How to Combine Mel genereted from Fastspeech and using lpcnet as vocoder.
alokprasad opened this issue · 5 comments
lpcnet is quite fast , infact faster than real time on low footprint devices, if we can someone combine fastspeech ( mel spectogram ) to be fed to lpcnet, combination could be even faster tts.
modify synthesis.py
https://github.com/xcmyz/FastSpeech/blob/master/synthesis.py#L65
lpcnet uses 20 mels while fastspeech 80 ,
what changes needed fastspeech to support 20 instead of 80.
lpcnet uses 20 mels while fastspeech 80 ,
what changes needed fastspeech to support 20 instead of 80.
You need a different way to process audio and then you need modify the hyper parameter in hparam.py
@xcmyz i did some changes in fastspeech for integrating with lpcnet here are my changes
- First prepossessed audio (ljspeech) and converted it to pcm(s16)

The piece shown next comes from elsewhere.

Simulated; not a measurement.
{"formula": "Y6ScIn5", "space_group": "Immm", "property": "electric field gradients and quadrupole couplings", "method": {"name": "r²SCAN", "program": "dft", "known_error": "In our tests on 74 crystals, none a known magnet or with a U, 83 quadrupole couplings lay typically 10% from the measured ones, but small ones can be far off, and in four salts with nearly degenerate d orbitals Fe's Mössbauer splittings were mostly 1.6 to 3 times too large."}, "notes": ["The gradients are for atoms at rest. Vzz is the tensor's principal value of largest size. A coupling is the size of eQVzz/h, for the isotope's tabulated quadrupole moment Q (Stone, IAEA, INDC(NDS)-0833, 2021). A site's number counts its element's sites in the structure's order.", "Spin–orbit coupling is left out, which can move the gradients at and beside In. In our tests it moved some heavy elements' by next to nothing, and Bi's in Bi₂Se₃ by over half.", "The remaining notes are on the crystal's structure and ground state.", "r²SCAN can give a metal moments that are too large, or that the real one lacks, and can choose the wrong order."], "caution": "Some of these results are doubtful; see the notes after them.", "structure": {"cell": {"a": 5.236, "b": 7.776, "c": 15.87}, "sites": [["Y", "4g", 0, 0.265, 0], ["Y", "8l", 0, 0.244, 0.3299], ["Sc", "2b", 0, 0.5, 0.5], ["In", "2c", 0.5, 0.5, 0], ["In", "4i", 0, 0, 0.1506], ["In", "4j", 0.5, 0, 0.3312]], "relaxed_in": "r²SCAN", "starting_structure": "a calculated one from the Alexandria database"}, "values": {"sites": {"Y1": {"Vzz_1e21_V_per_m2": -1.02, "asymmetry": 0.59}, "Y2": {"Vzz_1e21_V_per_m2": 0.67, "asymmetry": 0.58}, "Sc": {"Vzz_1e21_V_per_m2": 1.01, "asymmetry": 0.75, "isotope": "45Sc", "quadrupole_coupling_size_MHz": 5.35, "highest_NQR_line_MHz": 1.08}, "In1": {"Vzz_1e21_V_per_m2": -5.36, "asymmetry": 0.79, "Vzz_axis": "along b", "isotope": "115In", "quadrupole_coupling_size_MHz": 100, "highest_NQR_line_MHz": 15.8}, "In2": {"Vzz_1e21_V_per_m2": -4.87, "asymmetry": 0.71, "isotope": "115In", "quadrupole_coupling_size_MHz": 90.8, "highest_NQR_line_MHz": 14.5}, "In3": {"Vzz_1e21_V_per_m2": -1.54, "asymmetry": 0.72, "Vzz_axis": "along b", "isotope": "115In", "quadrupole_coupling_size_MHz": 28.8, "highest_NQR_line_MHz": 4.59}}}, "ground_state": {"method": "r²SCAN", "program": "dft", "energy_above_hull_meV_per_atom": 67, "magnetic_order": "antiferromagnetic", "kind_of_order_is_decided_in_this_method": false}, "notes_on_the_results": {"notes": ["At In3, a coarser mesh of k-points changes the gradient by 13%.", "By Löwdin's projections, In1's p orbital along the axis of Vzz holds 0.95 electrons, and the two across it 0.78 each on average; In2's p orbital along the axis of Vzz holds 0.92 electrons, and the two across it 0.82 each on average; In3's p orbital along the axis of Vzz holds 0.83 electrons, and the two across it 0.80 each on average. These counts move charge from anions to cations, so they compare only between sites with like neighbours, and to about 0.03 electron. In our tests an imbalance of under 0.2 electron followed the gradient poorly.", "At Y1, Y2 and Sc, a coarser mesh of k-points may change the gradient by up to a quarter, or by 0.04 × 10²¹ V/m² where it is small.", "The gradients are those of the magnetic state, whose order, uneven filling of the orbitals or slight distortion can give a site a gradient or an asymmetry that the structure's symmetry forbids. Where it makes a site's atoms differ, the largest is given. Vzz runs from −4.87 to −3.31 at In2, from −1.54 to −1.14 at In3, from −1.02 to +0.49 at Y1 and from +0.52 to +0.67 at Y2. An NQR line leaves out the hyperfine field of that order, which would split it.", "The remaining notes are on the crystal's structure and ground state.", "The magnetic order is undecided, since the lowest states are too close to rank with confidence.", "In its magnetic order, a distortion shifts atoms by up to 0.06 Å, which is averaged out in the structure that is given."]}, "run_times": {"this_property": ["r²SCAN single point with electric field gradients, 2 runs (48 atoms, spin-polarised): 3.6 min (48 k-points) and 15 min (108 k-points) on 16 vCPUs (AMD EPYC).", "r²SCAN single point (48 atoms, 144 k-points, spin-polarised): 17 min on 16 vCPUs (AMD EPYC).", "Together these used 9.6 vCPU-hours."]}}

mkdir -p dataset/LJSpeech-1.1/pcms
for i in dataset/LJSpeech-1.1/wavs/*.wav
#sample rate 16khz for lpcnet or 22050?
do sox $i -r 16000 -c 1 -t sw - > dataset/LJSpeech-1.1/pcms/$(basename "$i" | cut -d. -f1).s16
done
- Then use below diff for fastspeech to train the network using 20 mels
https://github.com/alokprasad/binaries/blob/master/fast_speech_lpcnet.diff
Will keep you posteed
Looking forward to your update @alokprasad !